The recent auction of Buford, Wyoming, attracted curious visitors from around the world – and by the end of it an unnamed Vietnamese bidder was the proud new owner of their very own town, according to a report at news.com.au
Buford’s properties and businesses were put up for sale by its sole resident and self-proclaimed mayor Don Sammons, who after 20 years in town decided it was time to move on.
Mr Sammons, a Vietnam War veteran, said he was quite emotional to find out someone from Vietnam had bought his little town on Wyoming’s high plains.
“It’s really nice to know that even though we have problems at one time that we can be reunited again,” Mr Sammons said.
Buford sits at an altitude of 2400m and is located 45km west of Cheyenne, the state’s capital, on Interstate 80.
Buford boasts a proud history as the second-oldest town in Wyoming — built in 1866 by railroad workers.

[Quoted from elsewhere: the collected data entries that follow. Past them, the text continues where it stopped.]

## BeNa2GeSe4 in #82, Al_{Ge}, 1 in every 4 substituted
HSE06 results
remark: doubtful: the run may have ended in a false, metastable or unconverged electronic or spin state
calculated largest spacing between adjacent energy levels near the Fermi level: 2.752 eV

## ordered In0.25Ga0.75As0.5Sb0.5 in #5
evGW@r²SCAN results
calculated largest spacing between adjacent energy levels near the Fermi level: 0.735 eV
calculated energy gap between occupied and unoccupied states: 0.735 eV

## HgCuF5 in #2, neutral Hg_{Cu}, supercell size: 28 atoms
mBEEF results
remark: doubtful: the moment doesn't fit the electron count, so bands are partly filled on this k-mesh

US President Ulysses S. Grant visited in 1869, while the outlaw Butch Cassidy robbed one of the town’s stores in the 1880s.
Once home to 2000 people, Buford’s population plummeted when the railroad bypassed the town.
According to the auction listing, included in the sale were a convenience store and gasoline station, US Post Office boxes and a Union Wireless cellular tower with lease — all producing an income — as well as another five buildings, including a three-bedroom home, a schoolhouse built in 1905, a garage and a 1900s cabin used as a tool shed.